▶ SELECTED TEXT:
- Opening Delimiter -
So one extra round trip per page?

On Sun, May 22, 2022 at 5:31 PM Victor Tan <victor...@chromium.org> wrote:

> Hi Harald,
> The browser will do language negotiation with resend the request (only
> happen once) with accept-language:en to get a result with English page.
>
> Victor
>
> On Saturday, May 21, 2022 at 8:38:47 AM UTC-4 Harald Alvestrand wrote:
>
>> So if my config is (no, en), the site supports (fr, en), the first
>> response will be in French with a Vary:(fr, en) header? Will the browser
>> automatically detect that a better alternative is available and re-ask,
>> imposing an extra RTT, or will the result remain French?
>>
>> fre. 20. mai 2022, 19:11 skrev 'Victor Tan' via blink-dev <
>> blink-dev@chromium.org>:
>>
>>> NOTES: This intend won't implement Variants in the HTTP cache. It only
>>> focus on using Variants http header as a support-languages head which in
>>> the definition on section 2
>>> <https://datatracker.ietf.org/doc/html/draft-ietf-httpbis-variants-06#section-2>
>>> .
- Closing Delimiter -
▶ INSTRUCTIONS FOR THE TASK: List every date that appears in the email thread above, together with its weekday and time, in the original wording.

▶ DATA RECORDS:
- Opening Delimiter -
Relaxed structures: Pd12AgSn3

One point defect at a time was put into Pd12AgSn3: Pd vacancy (site 5 of 5); Ag-on-Sn antisite (site 1 of 2); B interstitial. The perfect cell has 32 atoms. Its lattice was held, and the atoms relaxed.

A neutral Pd vacancy (site 5 of 5) in Pd12AgSn3 (P4/mmm), 32-atom cell, relaxed in r2SCAN:
31
Lattice="-4.0062 4.0062 0 -4.0062 -4.0062 0 4.0062 0 15.841" pbc="T T T"
Pd -4.006 0.009 0.014
Ag -5.996 2.003 0.015
Ag -2.016 2.003 0.015
Pd -4.006 3.998 0.014
Pd -4.006 -2.003 1.972
Pd -6.009 0 2.017
Pd -2.003 0 2.017
Pd -4.006 2.003 2.042
Sn -1.985 -2.003 3.924
Sn -2.021 2.003 3.924
Pd -4.006 -0.116 4.016
Pd 0 0.116 4.016
Pd -6.009 0 5.929
Pd -2.003 0 5.929
Pd -4.006 2.003 5.922
Sn -1.99 -2.003 7.887
Pd -4.006 -0.113 7.873
Pd 0 0.113 7.873
Sn -2.016 2.003 7.887
Pd 0 -2.003 9.823
Pd -2.003 0 9.873
Pd 2.003 0 9.873
Pd 0 2.003 9.947
Sn -2.012 -2.003 11.944
Pd 0 -0.052 11.859
Pd -4.006 0.052 11.859
Sn -1.995 2.003 11.944
Pd 0 2.003 13.836
Pd 0 -2.003 13.888
Pd -2.003 0 13.859
Pd 2.003 0 13.859

A neutral Pd vacancy (site 5 of 5) in Pd12AgSn3 (P4/mmm), 32-atom cell, relaxed in PBEsol:
31
Lattice="-3.9732 3.9732 0 -3.9732 -3.9732 0 3.9732 0 15.7425" pbc="T T T"
Pd -3.973 0.007 0.014
Ag -5.95 1.987 0.015
Ag -1.996 1.987 0.015
Pd -3.973 3.966 0.014
Pd -3.973 -1.987 1.954
Pd -5.96 0 1.988
Pd -1.987 0 1.988
Pd -3.973 1.987 2.006
Sn -1.977 -1.987 3.902
Sn -1.996 1.987 3.902
Pd -3.973 -0.091 3.977
Pd 0 0.091 3.977
Pd -5.96 0 5.889
Pd -1.987 0 5.889
Pd -3.973 1.987 5.881
Sn -1.991 -1.987 7.831
Pd -3.973 -0.073 7.832
Pd 0 0.073 7.832
Sn -1.982 1.987 7.831
Pd 0 -1.987 9.793
Pd -1.987 0 9.818
Pd 1.987 0 9.818
Pd 0 1.987 9.864
Pd -3.973 0.031 11.795
Pd 0 -0.031 11.795
Sn -1.992 -1.987 11.867
Sn -1.981 1.987 11.867
Pd 0 -1.987 13.807
Pd -1.987 0 13.788
Pd 1.987 0 13.788
Pd 0 1.987 13.773

A neutral Ag-on-Sn antisite (site 1 of 2) in Pd12AgSn3 (P4/mmm), 32-atom cell, relaxed in r2SCAN:
{"group": "I4/mmm", "cell": {"a": 5.666, "c": 31.682}, "sites": [["Ag", "2b", 0, 0, 0.5], ["Ag", "4e", 0, 0, 0.25], ["Pd", "4c", 0, 0.5, 0], ["Pd", "4d", 0, 0.5, 0.25], ["Pd", "8g", 0, 0.5, 0.1256], ["Pd", "16m", 0.2486, 0.2486, 0.0634], ["Pd", "16m", 0.2498, 0.2498, 0.3126], ["Sn", "2a", 0, 0, 0], ["Sn", "4e", 0, 0, 0.1264], ["Sn", "4e", 0, 0, 0.3745]]}

A neutral Ag-on-Sn antisite (site 1 of 2) in Pd12AgSn3 (P4/mmm), 32-atom cell, relaxed in PBEsol:
{"group": "I4/mmm", "cell": {"a": 5.619, "c": 31.485}, "sites": [["Ag", "2b", 0, 0, 0.5], ["Ag", "4e", 0, 0, 0.25], ["Pd", "4c", 0, 0.5, 0], ["Pd", "4d", 0, 0.5, 0.25], ["Pd", "8g", 0, 0.5, 0.1256], ["Pd", "16m", 0.2493, 0.2493, 0.0632], ["Pd", "16m", 0.2499, 0.2499, 0.3122], ["Sn", "2a", 0, 0, 0], ["Sn", "4e", 0, 0, 0.1262], ["Sn", "4e", 0, 0, 0.3743]]}

A neutral B interstitial in Pd12AgSn3 (P4/mmm), 32-atom cell, relaxed in r2SCAN:
{"group": "Fmmm", "cell": {"a": 8.012, "b": 8.012, "c": 31.682}, "sites": [["Ag", "8g", 0.2297, 0, 0.5], ["B", "4a", 0, 0, 0], ["Pd", "8c", 0, 0.25, 0.25], ["Pd", "8h", 0, 0.2491, 0], ["Pd", "8i", 0, 0, 0.0646], ["Pd", "8i", 0, 0, 0.188], ["Pd", "8i", 0, 0, 0.3124], ["Pd", "8i", 0, 0, 0.4351], ["Pd", "16j", 0.25, 0.25, 0.0643], ["Pd", "16j", 0.25, 0.25, 0.1878], ["Pd", "16m", 0, 0.2472, 0.1263], ["Sn", "8d", 0.25, 0, 0.25], ["Sn", "16n", 0.2467, 0, 0.3754]]}

A neutral B interstitial in Pd12AgSn3 (P4/mmm), 32-atom cell, relaxed in PBEsol:
{"group": "Fmmm", "cell": {"a": 7.946, "b": 7.946, "c": 31.485}, "sites": [["Ag", "8g", 0.2319, 0, 0.5], ["B", "4a", 0, 0, 0], ["Pd", "8c", 0, 0.25, 0.25], ["Pd", "8h", 0, 0.2491, 0.5], ["Pd", "8i", 0, 0, 0.0648], ["Pd", "8i", 0, 0, 0.1878], ["Pd", "8i", 0, 0, 0.3123], ["Pd", "8i", 0, 0, 0.4356], ["Pd", "16j", 0.25, 0.25, 0.0638], ["Pd", "16j", 0.25, 0.25, 0.1877], ["Pd", "16m", 0, 0.2481, 0.1262], ["Sn", "8d", 0.25, 0, 0.25], ["Sn", "16n", 0.2467, 0, 0.3755]]}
- Closing Delimiter -
▶ ANSWER FOR THIS EXERCISE:
Sun, May 22, 2022 at 5:31 PM
Saturday, May 21, 2022 at 8:38:47 AM UTC-4
fre. 20. mai 2022, 19:11